Tunnels led tradesmen up from the road to the trade entrance of the house so that those within wouldn’t have to see their carts. A woodland walk and steps led down to the beach where a bath-house was built into the cliff to enable Ada to bathe in privacy. 

The house, in the style of those to be found around the Italian Lakes, had an impressive clock tower. The gardens themselves consisted of walks, one above the other and backed by a row of alcoves, joined by spiral stairs. Beyond these were a series of gardens, walled at the back and sides and facing out of the woods down to the river below. These contained hot-houses. Decorative towers, turrets and archways were littered amongst the wooded walks.

By 1939 the house had been let out to Dr Barnardos for the duration of the war and in 1950 it became a Country Club. By now the house had fallen into a bad state of repair and when the Country Club was closed after acquiring a dubious reputation, its owner, the 4th Earl of Lytton, decided to pull it down.

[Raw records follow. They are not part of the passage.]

First-principles data

Calculations on LaMoO4 [I41/a, #88] with r²SCAN+U yield a net magnetic moment μ of 0.17 μB per atom.

Calculations on HfTiAu2 [P4mm, #99] with r²SCAN yield a net magnetic moment μ of 0.00 μB per atom.

With r²SCAN, we obtain for Ti4NbCo [P4/mmm] a net magnetic moment μ of 0.08 μB per atom.

With r²SCAN, we obtain for Y2Mn17C2 [P1] a net magnetic moment μ of 0.16 μB per atom.

Calculations on NaNiFeF6 [P-31c, #163] with r²SCAN+U yield a net magnetic moment μ of 0.00 μB per atom.

Calculations on FePd12Sb3 [P4/mmm, #123] with r²SCAN yield a net magnetic moment μ of 0.25 μB per atom.

With r²SCAN, we obtain for CrZnAl2 [I4/mmm, #139] a net magnetic moment μ of 0.00 μB per atom.

With r²SCAN+U, we obtain for LiTl2V3F12 [R-3m, #166] a net magnetic moment μ of 0.33 μB per atom.

Calculations on Ni4As [I4/m, #87] with r²SCAN yield a net magnetic moment μ of 0.00 μB per atom.

With r²SCAN+rVV10, we obtain for C32H28MnO10 [P-1] a net magnetic moment μ of 0.00 μB per atom.

With r²SCAN+rVV10, we obtain for RbGdHgTe3 [Cmcm] a net magnetic moment μ of 0.00 μB per atom.

Calculations on SrGa2UCl8 [P2/m, #10] with r²SCAN+rVV10 yield a net magnetic moment μ of 0.17 μB per atom.

Calculations on BiFeO4 [I41md, #109] with r²SCAN+U yield a net magnetic moment μ of 0.00 μB per atom.

With r²SCAN, we obtain for Cs3NpF6 [C2/m, #12] a net magnetic moment μ of 0.40 μB per atom.

Calculations on NiFeSi2O6 [C2/c] with r²SCAN+U yield a net magnetic moment μ of 0.00 μB per atom.

With r²SCAN, we obtain for Sr5CrN5 [C2/m, #12] a net magnetic moment μ of 0.00 μB per atom.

Although the house has been demolished, the gardens count as a ruin in their own right, although private property and used as a pheasant run for the local shoot. The archways and spiral staircase are still to be seen as well as intriguing little dark passageways which lead away in the hills. Most of the tunnels have now been demolished, for safety, or bricked up but I remember, as a child, how eerie it was to walk along a curving tunnel where, in the middle, no daylight could be seen except through a little square hole in the roof. The photos show some of the features that remain and they can also be picked out in the black and white photograph on the left – in particular the tower in the left of the photo, which is pictured in the second photo from the right.